Webb and Hubble Discover Rare 'Bulge Fossil Fragment' in the Milky Way

Image Credit: NASA, ESA, STScI
The history of our galaxy is actively being rewritten. In a joint study released this week, astronomers utilizing both the James Webb Space Telescope and the Hubble Space Telescope confirmed that a dense star cluster known as Terzan 5 is not a standard globular cluster, but rather a remarkably rare "bulge fossil fragment."
A Cosmic Time Capsule
Located deep within the galactic center, Terzan 5 has long been shrouded by thick clouds of interstellar dust.
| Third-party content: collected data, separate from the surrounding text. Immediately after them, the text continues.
Ge₃SiC₄ (P-6m2), uniaxial strain ∥ [11-20]: -2% by GFN1-xTB (tight binding) (remark: doubtful: it relaxed to a cell whose proportions differ from the given one's by over 8%) -> mean atomic volume 18.2 Å^3/atom
V-Sn compound VSn₂ (Fddd) by BEEF-vdW -> mean atomic volume 20.7 Å^3/atom [experimental value: volume 20.24 Å³/atom (diffraction)]
C18H10Cl2N2 (P21/c) by r2SCAN+D3(BJ) (remark: doubtful) -> electron effective mass 3.67 m0
BeCd₃Se₂Te₂ (Pmm2) by SG4 -> bulk modulus B_0 51 GPa
Pt-Co-Ni compound Pt₃Co₃Ni₄ (P3m1) by EAM (force field) -> bulk modulus B_0 186 GPa
B11 TiAu (P4/nmm), biaxially strained by +3% in the (110) plane by TM -> reflectivity at 589 nm 58.92 %, optical constant n at 589 nm 3.203, imaginary refractive index (589 nm) 3.678, optical constant n at 193 nm 1.503, imaginary refractive index (193 nm) 2.231
C₆H₄BCl₃N₂Se (C2/m) by r2SCAN+D3(BJ) -> mean atomic volume 14.2 Å^3/atom [experimental value: volume 14.43 Å³/atom (296 K, diffraction)]
BaMoSe₃ (barium molybdenum selenide) (Pm-3m) by DFT-r2SCAN -> ΔH_f -1.02 eV/atom
TiNb₃SSe₇ (P3m1) by HSE06+D3(BJ) (remark: doubtful: it includes the strain energy of another functional's geometry) -> ΔH_f -1.02 eV/atom
Sn2BiSbS5 (Cmc21) by SCAN -> calculated energy gap 0.26 eV
TiMnTe4 (P-3m1), +1.5% biaxial strain in the (0001) plane by DFT-HSE06 -> maximum atom-resolved spin moment 3.832 μ_B
As₂O₅ (arsenic(V) oxide) (C2/c) by DFT-PBEsol -> calculated minimum direct energy gap 2.341 eV
InBPAs (Pmn2₁) by DFT-PBEsol -> Debye temperature from elastic constants 408.5 K
Ir₂Ni₄Sn₂C (iridium nickel tin carbide) (P4/mmm) by SCAN+rVV10 -> density of states within about 0.2 eV of the Fermi energy 0.613 states/eV per atom
Sc₃Ti₃FeBiSb (P-62c) by DFT-PBEsol -> ΔH_f -0.48 eV/atom
Co2FeSi (Fm-3m) by DFT-HSE06 -> bulk modulus B_0 218 GPa
BeHgZn₂S₃Se (Cm) by DFT-PBEsol -> mean atomic volume 20.0 Å^3/atom
TiNb₆Ge (titanium niobium germanide) (Amm2) by DFT-r2SCAN -> ΔH_f -0.12 eV/atom
ZrAg₃S₄ (zirconium silver sulfide) (P-43m) by DFT-r2SCAN -> density of states within about 0.2 eV of the Fermi energy 0.816 states/eV per atom, Hill-averaged shear modulus G_H 9.20 GPa, isotropic Young's modulus in the Voigt–Reuss–Hill (VRH) scheme 24.55 GPa, stiffness matrix element C11 54.07 GPa, stiffness matrix element C12 9.98 GPa, stiffness matrix element C44 4.65 GPa
SrAu2GeO4 (I222), -2% uniaxial strain along [010] by DFT-PBEsol (remark: doubtful: the gap is so narrow that the bands may be crossed or inverted) -> calculated minimum direct energy gap 1.041 eV
D03-ordered triiron aluminide, uniaxial [110] strain of +1.5%, laterally clamped by LDA (VWN) -> density of states within about 0.2 eV of the Fermi energy 1.004 states/eV per atom, average electron speed at the Fermi level 2.127 10⁵ m/s, DOS spin polarization near E_F -20.96 %, maximum atom-resolved spin moment 2.298 μ_B [experimental value: unstrained Fe3Al (Fm-3m): ordered moment 1.46 μB (for Fe, Fe II site, average)]
InGaAs₂ (indium gallium arsenide) (P3m1), constrained to the InGaP₂ lattice by DFT-HSE06 -> calculated energy gap 0.99 eV [experimental value: Ga0.5In0.5As (alloy, F-43m): band gap 0.72 eV (polycrystal, 300 K, direct, n = 5e16 to 2.5e18 cm-3, photoconductivity)]
Pt2NiSi3 (R3m), -2% biaxial strain in the (11-20) plane by DFT-PBEsol -> mean atomic volume 15.0 Å^3/atom
Hf2Rh6C (Fm-3m) by DFT-PBEsol -> ΔH_f -0.76 eV/atom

While Hubble provided foundational visible and near-infrared data over a 12-year period, it was the JWST's unprecedented mid-infrared sensitivity that finally pierced the dust veil to reveal the cluster's complex internal structure.
The combined data sets paint a picture of a violently active past:
- Multiple Epochs of Starbirth: The cluster experienced intermittent bursts of star formation, pausing for billions of years before reigniting as it swept up fresh gas during its orbit through the nascent Milky Way.
- Chemical Diversity: Spectroscopic analysis shows massive variations in heavy element abundances among the different stellar generations, indicating that the younger stars formed from the supernova ashes of the older stars.
Reconstructing the Galactic Bulge
This discovery bridges a critical gap in galactic evolution models. Astronomers now believe that billions of years ago, hundreds of massive primordial clumps like Terzan 5 interacted, merged, and dissolved to form the dense, chaotic core of our galaxy.